**Task item**. From the entries below, copy exactly the lines from the one that contains "SnSi7 & Amm2" through the one that contains "triclinic HfPbSi2N4O2 &", both included, and only those.

**Extracted entries**.
/---

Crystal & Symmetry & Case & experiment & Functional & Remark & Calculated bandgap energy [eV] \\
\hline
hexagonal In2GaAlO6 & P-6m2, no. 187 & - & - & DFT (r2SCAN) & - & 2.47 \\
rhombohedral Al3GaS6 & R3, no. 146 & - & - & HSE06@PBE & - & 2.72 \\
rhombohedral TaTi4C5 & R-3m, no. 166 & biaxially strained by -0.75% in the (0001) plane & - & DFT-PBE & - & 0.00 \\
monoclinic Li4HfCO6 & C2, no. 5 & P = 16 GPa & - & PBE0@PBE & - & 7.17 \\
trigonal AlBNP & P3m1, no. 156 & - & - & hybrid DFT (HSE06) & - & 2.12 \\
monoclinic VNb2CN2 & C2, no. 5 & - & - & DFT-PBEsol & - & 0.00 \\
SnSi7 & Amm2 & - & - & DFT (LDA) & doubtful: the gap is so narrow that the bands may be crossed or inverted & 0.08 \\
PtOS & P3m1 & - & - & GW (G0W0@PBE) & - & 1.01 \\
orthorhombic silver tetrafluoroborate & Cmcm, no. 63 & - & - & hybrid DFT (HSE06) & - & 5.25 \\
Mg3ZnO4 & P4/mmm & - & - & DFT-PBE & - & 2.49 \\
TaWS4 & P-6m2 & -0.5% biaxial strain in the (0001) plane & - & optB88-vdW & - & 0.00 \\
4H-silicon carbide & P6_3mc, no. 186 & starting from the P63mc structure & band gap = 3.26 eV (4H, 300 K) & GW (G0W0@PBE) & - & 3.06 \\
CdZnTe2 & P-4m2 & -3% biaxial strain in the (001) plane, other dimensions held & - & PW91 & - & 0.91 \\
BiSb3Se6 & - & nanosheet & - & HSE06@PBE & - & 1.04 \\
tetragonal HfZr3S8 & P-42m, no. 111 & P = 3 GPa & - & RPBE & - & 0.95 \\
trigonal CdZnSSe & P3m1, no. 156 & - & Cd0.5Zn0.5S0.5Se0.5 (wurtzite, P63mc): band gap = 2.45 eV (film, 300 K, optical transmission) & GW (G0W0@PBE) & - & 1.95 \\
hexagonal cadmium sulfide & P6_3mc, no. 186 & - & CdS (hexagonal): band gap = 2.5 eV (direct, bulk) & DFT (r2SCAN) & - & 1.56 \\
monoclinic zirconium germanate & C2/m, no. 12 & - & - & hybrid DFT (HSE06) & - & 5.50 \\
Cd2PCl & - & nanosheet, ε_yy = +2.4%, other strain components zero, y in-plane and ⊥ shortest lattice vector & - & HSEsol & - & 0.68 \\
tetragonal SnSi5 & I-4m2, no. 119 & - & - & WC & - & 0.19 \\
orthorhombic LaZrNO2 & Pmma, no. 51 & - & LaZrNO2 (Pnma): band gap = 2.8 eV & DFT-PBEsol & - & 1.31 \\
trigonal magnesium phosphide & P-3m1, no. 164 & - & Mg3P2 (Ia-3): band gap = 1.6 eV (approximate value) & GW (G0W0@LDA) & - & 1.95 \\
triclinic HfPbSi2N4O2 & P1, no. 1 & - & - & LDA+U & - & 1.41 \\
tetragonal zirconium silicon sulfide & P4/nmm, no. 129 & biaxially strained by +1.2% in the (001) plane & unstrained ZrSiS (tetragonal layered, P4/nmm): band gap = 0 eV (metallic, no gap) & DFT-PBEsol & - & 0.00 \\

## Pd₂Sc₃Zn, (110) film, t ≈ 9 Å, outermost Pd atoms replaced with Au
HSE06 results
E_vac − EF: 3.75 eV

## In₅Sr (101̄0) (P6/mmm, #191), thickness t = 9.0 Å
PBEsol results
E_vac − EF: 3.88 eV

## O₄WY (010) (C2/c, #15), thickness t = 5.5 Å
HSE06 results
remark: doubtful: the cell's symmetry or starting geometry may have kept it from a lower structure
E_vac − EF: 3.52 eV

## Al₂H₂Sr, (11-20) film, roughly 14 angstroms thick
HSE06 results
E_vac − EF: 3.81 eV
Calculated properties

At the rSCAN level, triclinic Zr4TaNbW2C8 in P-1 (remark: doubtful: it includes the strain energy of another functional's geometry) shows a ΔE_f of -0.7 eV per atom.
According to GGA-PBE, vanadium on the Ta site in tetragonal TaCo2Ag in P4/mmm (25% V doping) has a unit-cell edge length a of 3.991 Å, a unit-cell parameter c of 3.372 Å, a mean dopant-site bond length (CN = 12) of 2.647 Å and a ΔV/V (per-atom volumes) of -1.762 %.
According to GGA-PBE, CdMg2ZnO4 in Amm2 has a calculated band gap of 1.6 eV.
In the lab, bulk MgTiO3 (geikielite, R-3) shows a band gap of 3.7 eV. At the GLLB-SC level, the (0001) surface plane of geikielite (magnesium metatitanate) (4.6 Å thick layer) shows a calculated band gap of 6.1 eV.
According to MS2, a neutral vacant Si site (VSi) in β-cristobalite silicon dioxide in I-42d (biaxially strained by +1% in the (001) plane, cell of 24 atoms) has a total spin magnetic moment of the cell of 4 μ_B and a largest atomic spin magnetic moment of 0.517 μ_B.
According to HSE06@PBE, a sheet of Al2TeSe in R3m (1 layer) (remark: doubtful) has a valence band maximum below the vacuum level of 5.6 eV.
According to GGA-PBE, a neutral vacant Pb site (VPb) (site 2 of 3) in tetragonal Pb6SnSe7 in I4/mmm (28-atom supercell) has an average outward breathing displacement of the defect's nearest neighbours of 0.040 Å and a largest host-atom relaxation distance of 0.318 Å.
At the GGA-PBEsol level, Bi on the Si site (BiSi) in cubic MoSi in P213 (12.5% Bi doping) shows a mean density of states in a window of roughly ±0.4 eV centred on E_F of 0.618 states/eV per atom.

\---

**Answer section**.
SnSi7 & Amm2 & - & - & DFT (LDA) & doubtful: the gap is so narrow that the bands may be crossed or inverted & 0.08 \\
PtOS & P3m1 & - & - & GW (G0W0@PBE) & - & 1.01 \\
orthorhombic silver tetrafluoroborate & Cmcm, no. 63 & - & - & hybrid DFT (HSE06) & - & 5.25 \\
Mg3ZnO4 & P4/mmm & - & - & DFT-PBE & - & 2.49 \\
TaWS4 & P-6m2 & -0.5% biaxial strain in the (0001) plane & - & optB88-vdW & - & 0.00 \\
4H-silicon carbide & P6_3mc, no. 186 & starting from the P63mc structure & band gap = 3.26 eV (4H, 300 K) & GW (G0W0@PBE) & - & 3.06 \\
CdZnTe2 & P-4m2 & -3% biaxial strain in the (001) plane, other dimensions held & - & PW91 & - & 0.91 \\
BiSb3Se6 & - & nanosheet & - & HSE06@PBE & - & 1.04 \\
tetragonal HfZr3S8 & P-42m, no. 111 & P = 3 GPa & - & RPBE & - & 0.95 \\
trigonal CdZnSSe & P3m1, no. 156 & - & Cd0.5Zn0.5S0.5Se0.5 (wurtzite, P63mc): band gap = 2.45 eV (film, 300 K, optical transmission) & GW (G0W0@PBE) & - & 1.95 \\
hexagonal cadmium sulfide & P6_3mc, no. 186 & - & CdS (hexagonal): band gap = 2.5 eV (direct, bulk) & DFT (r2SCAN) & - & 1.56 \\
monoclinic zirconium germanate & C2/m, no. 12 & - & - & hybrid DFT (HSE06) & - & 5.50 \\
Cd2PCl & - & nanosheet, ε_yy = +2.4%, other strain components zero, y in-plane and ⊥ shortest lattice vector & - & HSEsol & - & 0.68 \\
tetragonal SnSi5 & I-4m2, no. 119 & - & - & WC & - & 0.19 \\
orthorhombic LaZrNO2 & Pmma, no. 51 & - & LaZrNO2 (Pnma): band gap = 2.8 eV & DFT-PBEsol & - & 1.31 \\
trigonal magnesium phosphide & P-3m1, no. 164 & - & Mg3P2 (Ia-3): band gap = 1.6 eV (approximate value) & GW (G0W0@LDA) & - & 1.95 \\
triclinic HfPbSi2N4O2 & P1, no. 1 & - & - & LDA+U & - & 1.41 \\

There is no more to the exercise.